Across the country, immigration is the major source of our population growth. However, the rate of immigration-caused population growth varies widely among the states. While immigration is not as concentrated today in “gateway” states such as New York and California as it was in earlier decades, it nevertheless still predominates in those states. In both of those states, as well as several others, all population growth since 2000 is accounted for by immigration. Also in those two states and several others, there is a net outflow of native-born residents that coincides with the continuing stream of arriving immigrants. In several of those states, the native-born population has actually decreased.

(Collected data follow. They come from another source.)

First-principles data

## MoWO<sub>5</sub> [#107], under an applied pressure of 20 GPa
rev-vdW-DF2 results
DOS within ~0.2 eV of E<sub>F</sub>: 0.479 states/eV per atom

## NbW [#221]
DFT-LDA results
DOS within ~0.2 eV of E<sub>F</sub>: 0.530 states/eV per atom
mean Fermi velocity ⟨v<sub>F</sub>⟩: 8.951 10⁵ m/s
G<sub>H</sub>: 92.22 GPa
polycrystalline Young's modulus (Hill): 247.9 GPa
energy relative to the Cmmm phase: 0.44 meV atom⁻¹

## Hf<sub>2</sub>TiIrSi<sub>4</sub> [#6], -2.25% uniaxial deformation along [010], cell otherwise fixed
r2SCAN meta-GGA results
DOS within ~0.2 eV of E<sub>F</sub>: 0.382 states/eV per atom
elastic strain energy: 7.239 meV atom⁻¹
uniaxial stress (tension positive): -6.650 GPa

## HfVSe<sub>2</sub>Te<sub>2</sub>, two-dimensional structure, constrained to the HfTaSe<sub>2</sub>Te<sub>2</sub> lattice
DFT (PBEsol) results
DOS within ~0.2 eV of E<sub>F</sub>: 0.512 states/eV per atom
spin polarization near E<sub>F</sub>: 67.85 %
largest single-site spin moment (m<sub>max</sub>): 1.377 μB

## fcc Cu
r2SCAN meta-GGA results
DOS within ~0.2 eV of E<sub>F</sub>: 0.290 states/eV per atom
mean Fermi velocity ⟨v<sub>F</sub>⟩: 11.41 10⁵ m/s

## Cu2NiAl [Fm-3m], at 6 GPa
DFT (PBEsol) results
DOS within ~0.2 eV of E<sub>F</sub>: 0.391 states/eV per atom
mean Fermi velocity ⟨v<sub>F</sub>⟩: 8.227 10⁵ m/s

## PdCdSi [#69], under an applied pressure of 3 GPa
DFT (PBEsol) results
DOS within ~0.2 eV of E<sub>F</sub>: 0.326 states/eV per atom

## Ge2PbC3 [P3m1], -1.5% uniaxial strain along [0001]
DFT (PBEsol) results
DOS within ~0.2 eV of E<sub>F</sub>: 0.147 states/eV per atom
elastic strain energy: 2.865 meV atom⁻¹
uniaxial stress (tension positive): -3.999 GPa

## CuPt-ordered Ga2AsSb [R3m], -0.75% biaxial strain in the (0001) plane
r2SCAN+D3(BJ) results
DOS within ~0.2 eV of E<sub>F</sub>: 0.010 states/eV per atom

## NbW<sub>2</sub>Mo<sub>2</sub> [#42], +1.5% biaxial strain parallel to (001), zero out-of-plane strain
rSCAN results
DOS within ~0.2 eV of E<sub>F</sub>: 0.455 states/eV per atom

## Hg<sub>2</sub>PCl [#160]
r2SCAN meta-GGA results
DOS within ~0.2 eV of E<sub>F</sub>: 0.138 states/eV per atom

## NbN [P63mc]
DFT (PBEsol) results
DOS within ~0.2 eV of E<sub>F</sub>: 0.289 states/eV per atom
mean Fermi velocity ⟨v<sub>F</sub>⟩: 3.200 10⁵ m/s

## Hf<sub>2</sub>Ni<sub>2</sub>GeSi<sub>3</sub> [#6]
DFT-LDA results
DOS within ~0.2 eV of E<sub>F</sub>: 0.470 states/eV per atom

## TaGe [#194]
DFT (PBEsol) results
DOS within ~0.2 eV of E<sub>F</sub>: 0.802 states/eV per atom
mean Fermi velocity ⟨v<sub>F</sub>⟩: 4.248 10⁵ m/s

## TaNbC<sub>2</sub> [#166]
DFT (PBE) results
DOS within ~0.2 eV of E<sub>F</sub>: 0.322 states/eV per atom
mean Fermi velocity ⟨v<sub>F</sub>⟩: 7.694 10⁵ m/s

## Zr<sub>4</sub>Al<sub>3</sub> [#191], ε<sub>biax</sub> = -1.2% in the (0001) plane
DFT (PBE) results
DOS within ~0.2 eV of E<sub>F</sub>: 0.537 states/eV per atom
elastic strain energy: 4.570 meV atom⁻¹
average in-plane stress (tensile positive): -2.862 GPa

First-principles data

## ordered Mg₀.₂₅Zn₀.₇₅Se (P4̄3m), Te substitutional on Se (Te_Se), 1 in 16
DFT (r2SCAN) results
substitution energy: 0.8 eV

## SbSeCl, S substitutional on Cl (S_Cl) in a sheet, 1 in 12
MS1 results
remark: doubtful: it includes the strain energy of another functional's geometry
substitution energy: 1.6 eV

## ilmenite-type zinc metasilicate, Fe substitutional on Zn (Fe_Zn), 1 in 8
SCAN+rVV10 results
remark: doubtful: it includes the strain energy of another functional's geometry
substitution energy: 1.1 eV

## TlO4Br (Pnma), Cd substituting for Tl, 1 in 4
DFT (LDA) results
remark: doubtful: it includes the strain energy of another functional's geometry
substitution energy: 0.3 eV

## triiron silicide (Fm3̄m), Pt substitutional on Fe (Pt_Fe) (next to 4 Fe and 4 Si), 1 in 24
DFT (PBEsol) results
substitution energy: 0.1 eV

## In5GaP3As3 (Pmm2), Ge substituting for P (site 3 of 3), 1 in 6
DFT (PBEsol) results
remark: doubtful
substitution energy: 1.2 eV

## Y₃ScPt₁₂ (P4/mmm), Ca substitutional on Y (Ca_Y) (site 2 of 2), 1 in 6
DFT (r2SCAN) results
substitution energy: 1.8 eV

## ZrSn₃S₆Se₂ (P3m1), Te substitutional on Se (Te_Se) (next to 3 Zr), 1 in 6
r2SCAN+rVV10 results
substitution energy: 0.9 eV

## Sr₂Pd₃InGe₄ (C222), Sb substitutional on Ge (Sb_Ge) (site 2 of 3), 1 in 12
DFT (LDA) results
remark: doubtful: it includes the strain energy of another functional's geometry
substitution energy: 0.1 eV

## WC-type molybdenum monocarbide, Au substitutional on Mo (Au_Mo), 1 in 18
r2SCAN+SOC results
remark: doubtful: it includes the strain energy of another functional's geometry
substitution energy: 5.1 eV

## rhombohedral barium bismuth oxide, Zr substitutional on Ba (Zr_Ba), 1 in 8
r2SCAN+SOC results
substitution energy: -1.5 eV

## disilver carbonate (P2₁/m), Au substitutional on Ag (Au_Ag), 1 in 12
DFT (r2SCAN) results
substitution energy: 0.6 eV

## Cs2LiIrBr6 (P-3m1), Cl substituting for Br, 1 in 18
r2SCAN+D3(BJ)-ATM results
substitution energy: -0.3 eV

## Sr2Au4ZnSi3 (C222), Sn substituting for Si (5-fold site), 1 in 9
vdW-DF results
remark: doubtful: it includes the strain energy of another functional's geometry
substitution energy: -0.1 eV

## ordered ScVGe₀.₅Si₀.₅ (P4mm), Sb substitutional on Ge (Sb_Ge), 1 in 4
DFT (PBEsol) results
substitution energy: 0.4 eV

## PtSbSe (P3m1), Ge substitutional on Sb (Ge_Sb), 1 in 9
DFT (PBEsol) results
substitution energy: 0.5 eV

Formula, Space group, Case, Method, Remark, Result
Nb2W3MoC6, #25, -, GGA-PBEsol, -, energy of formation -0.22 eV per atom
(001) lanthanum vanadate surface, #88, 8.9 Å thin film, HISS, -, ionization potential 8.48 eV
MgHgZn2Te3Se, #1, -, HSE, -, shear modulus (Hill average) 19.28 GPa; Young's modulus (Hill average) 50.66 GPa; energy of mixing from MgHgZn2Te4 and MgHgZn2Se4 in the I-4 structure 8.708 meV/atom; Poisson's ratio (Hill average) 0.314; longitudinal speed of sound in a polycrystal 3.542 km/s; transverse speed of sound in a polycrystal 1.846 km/s
enargite (Cu3AsS4), -, "substitutional lead impurity at the copper site (Pb_Cu) (site 1 of 2), 1 out of 12", optB88-vdW, doubtful: it includes the strain energy of another functional's geometry, substitution energy 0.25 eV
Cr5Al, #123, -, MACE-MPA-0 (machine-learned potential), -, lowest optical phonon at the zone centre (negative if imaginary) 110.0 cm⁻¹
(100) RuPdGeSi surface, #31, 9.4 Å thin film, HSE12, -, computed band gap 0.00 eV
HfSnTe4, Cmc21, "neutral Xe interstitial, 36-atom cell", r²SCAN+D3(BJ), -, largest shift of a host atom 2.432 Å
Ba2SeTe, Pmmn, "(010) surface, 13.5 Å film", HSE, -, computed smallest direct gap 2.412 eV
Ni8N, #225, -, MACE-MPA-0 (machine-learned potential), -, shear modulus (Hill average) 84.39 GPa; Young's modulus (Hill average) 224.7 GPa; elastic constant C11 301.9 GPa; elastic constant C12 181.8 GPa; elastic constant C44 106.0 GPa; Poisson's ratio (Hill average) 0.331
V2WCr3, #65, -, GGA-PBEsol, -, volume 12.5 Å³ per atom
Y4Ag2ZnAl, R-3m, "(10-10) surface, 7.3 Å film", HSE, -, computed band gap 0.00 eV
(100) Cs2PdTe2 surface, #71, 4.1 Å thin film, HISS, -, ionization potential 4.11 eV
(110) MgLaCuZn surface, #216, 4.9 Å thin film, r²SCAN, -, density of states within about 0.2 eV of the Fermi level 0.608 states/eV per atom
Mg4Pt3, #166, -, HSE, doubtful: it includes the strain energy of another functional's geometry, energy of formation -0.85 eV per atom
MgAgPdAl2, P-1, -, SOGGA, -, volume 16.3 Å³ per atom
Ti4Fe2As3, -, "thin (010)-oriented layer, ~11 Å slab cut parallel to {10-10} of the hexagonal parent structure, with Hf occupying the outermost Ti sites", GGA-PBEsol, -, work function 3.89 eV
MgSc2Au4In, -, "thin (11-20)-oriented layer, ≈12-Å-thick layer, film plane {110} in the underlying cubic frame, outermost In exchanged for Sn", optPBE-vdW, -, density of states within about 0.2 eV of the Fermi level 0.559 states/eV per atom
bismuth telluride, -, "neutral missing bismuth atom (V_Bi) (5-fold site) in a sheet, supercell of 30 atoms, under bismuth-rich conditions", PET-OMat-S (machine-learned potential), -, defect formation energy 1.48 eV
TiMo5Al2, P-4m2, -, MACE-MPA-0 (machine-learned potential), -, bulk modulus 231 GPa
TiNi2Sn, Fm-3m, "Sb substituting for Sn, 1 in 8", GGA-PBEsol, -, density of states within about 0.4 eV of the Fermi level 0.636 states/eV per atom
PrSF, #129, -, LDA+U, -, largest spin moment on one atom 1.930 μB
Si5C7, #25, "neutral missing silicon atom (V_Si) (site 2 of 5), 48-atom supercell", r²SCAN, -, largest shift of a host atom 0.324 Å
(100) CdC4N2H4Cl2 surface, #12, 11.5 Å thin film, MS-B86bl, -, electron affinity 3.70 eV
CrPd2Au, #123, "substitutional tungsten impurity at the chromium site (W_Cr), 1 out of 8", r²SCAN, -, density of states within about 0.4 eV of the Fermi level 0.695 states/eV per atom; spin polarisation near the Fermi level 69.22 %; net spin moment of the cell 26.77 μB; largest spin moment on one atom 3.749 μB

This “immigrant-in/native-out” demographic pattern has significant implications for educational and social support programs and for the human capital needed for economic growth in the future — at least in the short term. The U.S. Department of Education’s report The Condition of Education 2008 stated that, “Between 1979 and 2006, the number of school-age children (ages 517) who spoke a language other than English at home increased from 3.8 to 10.8 million, or from 9 to 20 percent of the population in this age range.” Commenting on that report, Peter Zamora, regional counsel for the Mexican American Legal Defense and Educational Fund said, “Latino students have long underperformed versus Anglo students…and they are continuing to under-perform....[W]hen one out of five students is Hispanic, this isn’t a Latino issue, this is an American issue.”
Immigration also affects another critical element of American life — the use and availability of resources. Recent rises in petroleum, food, and other commodity prices, coupled with fresh water shortages, have reduced economic activity in the U.S. and many other countries. While many factors affect the basic economic relationship of supply and demand, increased population by its very nature tends to increase demand for both commodities and manufactured goods. And that increased demand tends to increase prices unless supply is also increased.
Similarly, Americans are increasingly aware of the relationship between population growth and its impact on the environment. Yet, policy makers have shown little willingness to focus on the underlying population growth factor that is common to these burgeoning constraint and impact issues.